Now as far as baseless allegations, please also make sure not to misrepresent what this article says and does not say.


I see it was the Cape Conference that did the appointing. Interesting. Perhaps in the attempt to gauge the overall support, shock or disagreement can be helped by asking: what is the total membership of the union? How many conferences? Of those conferences were there any that voiced disagreement? How many members of the executive committee? How many on that committee disagreed vocally or in an open letter? Does anyone have any idea?

Another question could be asked: was the lack of enthusiasm that some attest to due to disagreement with the vote itself or was it more out of concern for how it will look to the world church after SA?

But no matter the gauge of enthusiasm or discontent the fact that a woman is being appointed (as this is the proper word, not ordination which tern should be abandoned in our denomination) is very huge indeed. It also calls into question just what the vote in SA meant. Did all those no’s mean they disagreed with WO itself or were there concerns over unity? If it was over unity it would be very interesting to know what the percentage of the “no” was. I think the reality is there was probably more in favor of wo than against, but many felt the unity in the church, in their thinking, was the best option to address.

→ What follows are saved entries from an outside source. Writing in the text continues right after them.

Properties predicted by machine learning for real and hypothetical materials.

crystal; space group; system; functional; result
CaCo3Ir4; Pmmm; -; ML-DFT (r2SCAN); D_calc 14 g/cm³
Li₂VTi₃; Cmmm, No. 65; -; ML-DFT (r2SCAN); bulk modulus (K) 67 GPa
Ba₂AuBi; Pmma, No. 51; -; ML-hybrid DFT (HSE06); D_calc 7.6 g/cm³
ZnCu₆IrTl₂; C2/m, No. 12; -; ML-DFT (r2SCAN); ε1 at 633 nm -8
cadmium gallate; Fd3̄m, No. 227; at T = 300 K; ML-DFT (r2SCAN); heat-capacity-weighted anharmonic linewidth-to-frequency ratio in percent 1.9
Mg₅Ba; P4/mmm, No. 123; -; ML-DFT (r2SCAN); dielectric loss factor ε″ at 633 nm wavelength 16
K₉BrO₃F₂; Fdd2, No. 43; -; ML-r2SCAN+rVV10; vibrational free energy at 298 K -36 meV per atom
Cd₃Te₂Se; I4̄m2, No. 119; -; ML-hybrid DFT (HSE06); predicted direct band gap 1.4 eV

Approximate values from a learned model for known or invented materials.

| Compound | Space group | Case | Method | ΔE for site exchange of a nearby atom pair [eV] |
|---|---|---|---|---|
| NZP-type CaZr4P6O24 | - | Ca–Zr exchange defect, charge: 0 | ML-r2SCAN | 3.13 |
| Ho4Cr3CoSiSn3 | No. 186 | Si–Ho exchange defect, charge: 0 | ML-r2SCAN | 3.21 |
| RhBi31O32Se16 | No. 99 | Rh–Bi exchange defect, charge: 0 | ML-r2SCAN | 1.77 |
| Rh5Ir2Ni2Cu2Zn2La6 | No. 216 | Cu–Ni exchange defect, charge: 0 | ML-r2SCAN | -0.09 |
| AuMg2N | No. 63 | Au–Mg exchange defect, charge: 0 | ML-r2SCAN | 2.03 |
| Al3Si4BMo5 | No. 121 | B–Si exchange defect, charge: 0 | ML-r2SCAN | 1.76 |
| AlBeGeN6 | No. 9 | Al–Be exchange defect, charge: 0 | ML-r2SCAN | -0.15 |
| Mg4Ta2O9 | P-3c1 | Mg and Ta on each other's sites, charge: 0 | ML-r2SCAN | 2.10 |
| RbCsSb2O4 | No. 5 | Sb–Cs exchange defect, charge: 0 | ML-r2SCAN+rVV10 | 2.69 |
| Ir3OsMo3 | No. 176 | Mo–Os exchange defect, charge: 0 | ML-r2SCAN | 0.21 |
| La12Fe6Sn | Im-3 | Fe and La on each other's sites, charge: 0 | ML-r2SCAN | 2.57 |
| Sr3Ag | No. 123 | Ag–Sr exchange defect, charge: 0 | ML-r2SCAN | 1.69 |
| CdNi3C | Pm-3m | Cd and Ni on each other's sites, charge: 0 | ML-r2SCAN | 2.08 |
| Ga2V3S6 | P-3m1 | V and Ga on each other's sites, charge: 0 | ML-r2SCAN+rVV10 | 1.72 |
| Cd4MgSe5 | No. 160 | Cd–Mg exchange defect, charge: 0 | ML-r2SCAN+rVV10 | -0.07 |
| NiMgO2 | No. 166 | Ni–Mg exchange defect, charge: 0 | ML-r2SCAN+rVV10 | 0.84 |
| TiCo | Pm-3m | Co and Ti on each other's sites, charge: 0 | ML-r2SCAN | 2.54 |
| Pt2Y | No. 74 | Pt–Y exchange defect, charge: 0 | ML-r2SCAN | 3.43 |
| Ag4EuSi2 | No. 136 | Eu–Ag exchange defect, charge: 0 | ML-r2SCAN | 1.91 |
| AlHg2AgSe4 | No. 121 | Ag–Hg exchange defect, charge: 0 | ML-r2SCAN | 0.19 |
| Zn3Sb4O6F6 | No. 217 | Sb–Zn exchange defect, charge: 0 | ML-r2SCAN | 2.38 |
| CuAl2O10Se3 | No. 53 | Cu–Al exchange defect, charge: 0 | ML-r2SCAN | 0.40 |
| ZnSn | P63/mmc | Zn and Sn on each other's sites, charge: 0 | ML-r2SCAN | 0.98 |
| GaAl3P4 | No. 215 | Ga–Al exchange defect, charge: 0 | ML-r2SCAN | -0.07 |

Regardless, WO is here, it is here to stay, and I believe there will be eventual allowance for those areas of the work that see no barriers to giving women appointment to the gospel ministry. In fact, it could very well be that the idea of ordination will be abandoned and appointment installed, and that would be the right move and a great day in our church.


However, the paperwork does say “commissioni[ng].” Is this what the male pastors were given, as well? This is a step in the right direction, and a clear indication that “The Africa Problem,” may not be one—only a part of Africa is problematic? The Cape Conference must be proud of their progressive work.


Congratulations to Pastor Candy Swartz, I had the privilege of working with her and she is blessing to the church of God.


Having just returned from Africa I can testify that women are the heart and soul of that continent. They are the mature caretakers of everyone. They are the leaders in schools and churches. God is prevailing in Africa in far greater ways then elsewhere. God is ordaining women there and it is only his misguided children that refuse to follow God’s lead.


There is no evidence from the scriptures that ORDINATION is a Biblical teaching.